Apple is attempting to secure the exclusive rights of depictions of apples in a long-standing effort from the company to be given the exclusive rights of owning all apple imagery.
A new report from Wired UK states that Apple has been attempting to acquire a trademark for an apple in Switzerland since 2017 while simultaneously making the same application in other countries such as Japan, Turkey, Israel, and Armenia. Reports indicate that Apple submitted an application to the Swiss Institute of Intellectual Property (IPI) for the exclusive rights to a black-and-white depiction of a Granny Smith apple.
The application was partially awarded by the IPI in 2022, with the regulatory body citing the legal principle of generic images of common goods, such as fruits, or in this case, apples, which are considered to be public domain.
Apple wasn't satisfied with that response and filed an appeal with the IPI, and due to the case being ongoing, details couldn't be revealed.
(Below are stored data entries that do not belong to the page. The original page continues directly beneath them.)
First-principles data

(100) Ag2GeS3 surface (Imm2), 7.6 Å thick film | HSE06 | calculated energy band gap 2.4 eV; vs experimental value: bulk Ag2GeS3 (Cmc21): band gap = 1.98 eV (optical absorption edge)
(100) CrAsTe surface (Pca21), 9.4 Å thick film | LDA (remark: doubtful: the gap is so narrow that the bands may be crossed or inverted) | calculated energy band gap 0.0 eV
(100) LiRaAgAs2 surface (I-4m2), 6.9 Å thick film | HISS | calculated energy band gap 0.0 eV
(110) Nb5V surface (C2/m), 12.2 Å thick film | HISS+SOC | calculated energy band gap 0.0 eV
K2PdS2 (Cmc21) | HSE06 | calculated energy band gap 2.3 eV
V4AuAlB2 (Amm2) | LDA | calculated energy band gap 0.0 eV
Ba4Sr2Ca3 (C2/m), (010) surface, 4.7 Å film | r2SCAN | calculated energy band gap 0.0 eV
(100) RhCoP surface (P4/nmm), 3.5 Å thick film | HSE06 | calculated energy band gap 0.0 eV
V4N5 (I4/m) | TASK | calculated energy band gap 0.0 eV
K4ZnP2 (R-3m) | B3LYP | calculated energy band gap 2.1 eV
MgNbRuAl (F-43m), (110) surface, 4.4 Å film | WC | calculated energy band gap 0.0 eV
RhCo3 (Pm-3m) | PBEsol+SOC | calculated energy band gap 0.0 eV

However, an IPI official said to Wired that Apple's trademark request included rights for audiovisual footage that was intended for "television and other transmission".
Apple's trademark request doesn't exclusively affect the technology industry, as Fruit Union Suisse (FUS), a 110-year-old organization of fruit farmers, which have a logo of a red apple with a white cross, are concerned that they will be required to change the organization's logo.
"We have a hard time understanding this, because it's not like they're trying to protect their bitten apple. Their objective here is really to own the rights to an actual apple, which, for us, is something that is really almost universal ... that should be free for everyone to use," said Jimmy Mariethoz, director of FUS.
"We're concerned that any visual representation of an apple-so anything that's audiovisual or linked to new technologies or to media-could be potentially impacted. That would be a very, very big restriction for us," he said. "Theoretically, we could be entering slippery territory everytime we advertise with an apple."